Uh, you know, put in a little camera movement just to kind of make it a little more on the cinematic side. And of course, we got to end it with someone getting shot. Now, I will say that up until this point, I have been allowing Gen 4 to, you know, generate locations for us, uh, I think it did a pretty good job in the warehouse scene, but if you have a very specific location in mind, like say, uh, I just generated this one up really quickly, uh, we can put our, uh, two characters here as well, simply by utilizing a prompt like cinematic crime film, two shot of Blaine and image 2, I never did name her, uh, on the sidewalk from image three, gritty crime drama aesthetic.

Ultimately, I landed on this image of our two characters clearly somewhere out in East LA, probably walking towards Dodger Stadium for a playoff game, and they are Red Sox fans. Video output, just one shot. Ended up uh looking pretty decent in my opinion.

Uh definitely has that it's going down for real kind of vibe. Uh yeah, everything about this I think is pretty solid. Again, we do run into that thing where in the first few seconds of the Gen 4 output though, our characters are just kind of, you know, standing there for just a split, like they're almost waiting for action to be called.

The other thing I wanted to point out is that all of the generations that we've seen up until this point are just the straight Gen 4 model. I don't really utilize the Turbo model very often uh because well, you end up with results like these uh where just things get super weird and like old school AI video with Turbo. It's faster, but it's it's so much weirder.

The other thing that I wanted to test out was to see if there was any kind of interaction between frames and the reference feature. Like, would it treat characters generated in frames any differently than, you know, generated externally? So, in frames, I ended up generating up a quick test of, uh, two characters in kind of a, you know, cyberpunky samurai style, uh, as well as a background.
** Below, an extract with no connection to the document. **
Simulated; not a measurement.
{"material": "amorphous Si₅₄Al₄₆ oxynitride with 41% N", "family": "silicate glasses and oxynitrides", "design": {"base": "Si", "second": "Al", "second_percent": 46, "third": null, "third_percent": 0, "fourth": null, "fourth_percent": 0, "nitrogen": 41}, "nominal_atomic_percent": {"Al": 18.63, "N": 24.39, "O": 35.1, "Si": 21.87}, "method": "The learned potential PET-MAD-S 1.6 cooled 6 melts of about 100 atoms (starting temperature 3700 to 4100 K) at 81 to 91 K/ps, with its pressure corrected to DFT's, to 45% of their starting temperature, and then to 300 K in a few ps. r²SCAN+rVV10 then relaxed each glass's atoms and volume at 0 K. Springs kept the hot anions from pairing. So fast a quench leaves more disorder than a real glass has, and the composition may really crystallise or unmix. VASP then calculated the cells in r²SCAN+rVV10 at one k-point, without spin. A cell counts as relaxed if no force is over 0.15 eV/Å. A learned potential proposes how the ions follow a strain or a field, and directions in which it slides are pinned. That can leave one cell's modulus a fifth too high. The moduli are Voigt's averages, an upper bound. Neighbours are counted within 1.32 times the cation's usual distance to its three nearest anions, and their means are over the cations. The mean bond length averages each kind of bond's median. The formation energy is from the elements' crystals and molecules, whose runs had their own cutoff and k-meshes, with no correction. The electrons' responses are plain r²SCAN's. The spectrum is of independent electrons on a finer mesh, with the empty bands raised by HSE06's shift. Tauc's line is fitted where α is 30,000 to 200,000 per cm, and no gap is given where it ends well below the cells' lowest transitions. The index is at 633 nm, from ε∞ in a finite field, with that spectrum's dispersion.", "check_against_measurements": {"summary": "Against measurements on dense films and bulk glasses of oxides and oxynitrides, this method's mean error, and its root-mean-square error in a change, were: density 1% low and 5% (45 cases); Young's modulus 18% low and 21% (29 cases); index 1% high and 3% (34 cases); dielectric constant κ 3% low and 37% (76 cases); Tauc gap 13% low and 23% (31 cases, and 1 with no value). Over amorphous materials of all sorts, they were 1% high and 2% for 50 bond lengths, and 1% high and 13% for 53 coordination numbers. No formation energy or thermal conductivity was compared.", "properties": {"density": {"bar": "met", "least_change_taken_as_resolved": "12%"}, "Young's modulus": {"bar": "missed, with an error in a change of 21% (23% among films), against a bar of 11% and 64% for predicting no change", "least_change_taken_as_resolved": "26%"}, "refractive index": {"bar": "missed, with an error in a change of 4.1% among films, against a bar of 3.5% and 19% for predicting no change", "least_change_taken_as_resolved": "7%"}, "dielectric constant κ": {"bar": "missed, with an error in a change of 37% (45% among films), against a bar of 15% and 90% for predicting no change", "least_change_taken_as_resolved": "45%"}, "Tauc gap": {"bar": "missed, with an error in a change of 23%, against a bar of 9% and 39% for predicting no change", "least_change_taken_as_resolved": "26%"}, "mean bond length": {"bar": "missed, with an error in a change of 2.7% among films, against a bar of 2% and 22% for predicting no change", "least_change_taken_as_resolved": "4%"}, "mean coordination number": {"bar": "missed, with an error in a change of 13% (15% among films), against a bar of 10% and 69% for predicting no change", "least_change_taken_as_resolved": "17%"}}}, "density_g_per_cm3": {"mean": 2.918, "standard_error": 0.047, "cells": 6}, "youngs_modulus_gpa": {"mean": 170.356, "standard_error": 5.294, "cells": 6}, "refractive_index": {"mean": 1.774, "standard_error": 0.013, "cells": 4}, "static_dielectric_constant": {"mean": 7.155, "standard_error": 0.305, "cells": 4}, "tauc_gap_ev": {"mean": 5.201, "standard_error": 0.187, "cells": 4}, "mean_coordination": {"mean": 4.115, "standard_error": 0.025, "cells": 6}, "mean_bond_length_angstrom": {"mean": 1.758, "standard_error": 0.005, "cells": 6}, "formation_energy_ev_per_atom": {"mean": -2.221, "standard_error": 0.013, "cells": 6}, "reuss_lower_bound_on_youngs_modulus_gpa": 163.599, "neighbours": {"Al": {"N": {"number": 1.804, "median_distance_angstrom": 1.879}, "O": {"number": 2.438, "median_distance_angstrom": 1.815}}, "N": {"Al": {"number": 1.384, "median_distance_angstrom": 1.879}, "Si": {"number": 1.849, "median_distance_angstrom": 1.717}}, "O": {"Al": {"number": 1.294, "median_distance_angstrom": 1.815}, "Si": {"number": 1.209, "median_distance_angstrom": 1.646}}, "Si": {"N": {"number": 2.061, "median_distance_angstrom": 1.717}, "O": {"number": 1.947, "median_distance_angstrom": 1.646}}}, "spectrum": {"note": "Near and below the gap it includes the defect states that so fast a quench leaves.", "photon_energy_ev": [4.2, 4.7, 5.2, 5.7, 6.2, 6.7, 7.2, 7.7, 8.2], "epsilon_2": [0.0, 0.008, 0.054, 0.124, 0.288, 0.56, 0.887, 1.365, 1.728]}, "notes_on_the_results": {"remarks": ["HSE06's highest filled and lowest empty levels at Γ, which may be a defect's, lie 4.71, 3.94, 4.77, 4.74 eV apart in the cells. It puts the six levels on each side of the gap 0.94 eV further apart, on average, than r²SCAN does.", "Tauc's line is fitted to the cells' mean r²SCAN spectrum of independent electrons, raised by that much, where α is 30,000 to 200,000 cm⁻¹. α first reaches 10,000 cm⁻¹ at 5.40 eV and 100,000 cm⁻¹ at 6.85 eV.", "The cells' own indices are 1.742, 1.799, 1.790, 1.763, and those cells' mean density is 2.862 g/cm³."]}, "run_times": ["melt and quench on the learned potential PET-MAD-S 1.6 (with VASP's single points, to correct its pressure), 6 runs (99 to 101 atoms): 5,293 to 6,398 s each on 4 vCPUs (AMD EPYC).", "r²SCAN+rVV10 relaxation in VASP, 6 runs (99 to 101 atoms): 168 to 325 s each on 16 vCPUs (AMD EPYC, Intel Xeon).", "r²SCAN response to a field in VASP, 4 runs (99 to 101 atoms): 525 to 1,270 s each on 16 vCPUs (AMD EPYC, Intel Xeon).", "r²SCAN+rVV10 force constants in VASP, 4 runs (99 to 101 atoms): 338 to 796 s each on 16 vCPUs (AMD EPYC).", "r²SCAN+rVV10 elastic constants in VASP, 6 runs (99 to 101 atoms): 579 to 731 s each on 16 vCPUs (AMD EPYC, Intel Xeon).", "HSE06 levels in VASP, 4 runs (99 to 101 atoms): 78 to 301 s each on 16 vCPUs (AMD EPYC, Intel Xeon).", "r²SCAN optical spectrum in VASP, 4 runs (99 to 101 atoms): 279 to 508 s each on 16 vCPUs (AMD EPYC, Intel Xeon)."]}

Uh, and then utilizing them, put together a quick master shot as well as two over-the-shoulder shots that ultimately got us this quick little sequence. And while I'm not over the moon about how it looks stylistically, I will say that, you know, at least from like a cinematic vocabulary standpoint, everything holds together, you know, essentially as a traditional scene. By the way, one quick trick that I pulled here in our initial shot, uh, we have her raise her hand here.

Uh, and then in the third follow-up shot, all I did was reverse that so that she's lowering her hand. So, that's a way of getting, you know, two shots for the price of one. rounding out my test with another experiment and a sneaky little test as well.

I was curious to see how references would handle like character sheets like multiple images of the same character. In the past, we have seen these types of features get confused by it and give us like multiple versions of that same character. Uh but no, actually uh reference seems to handle it just fine.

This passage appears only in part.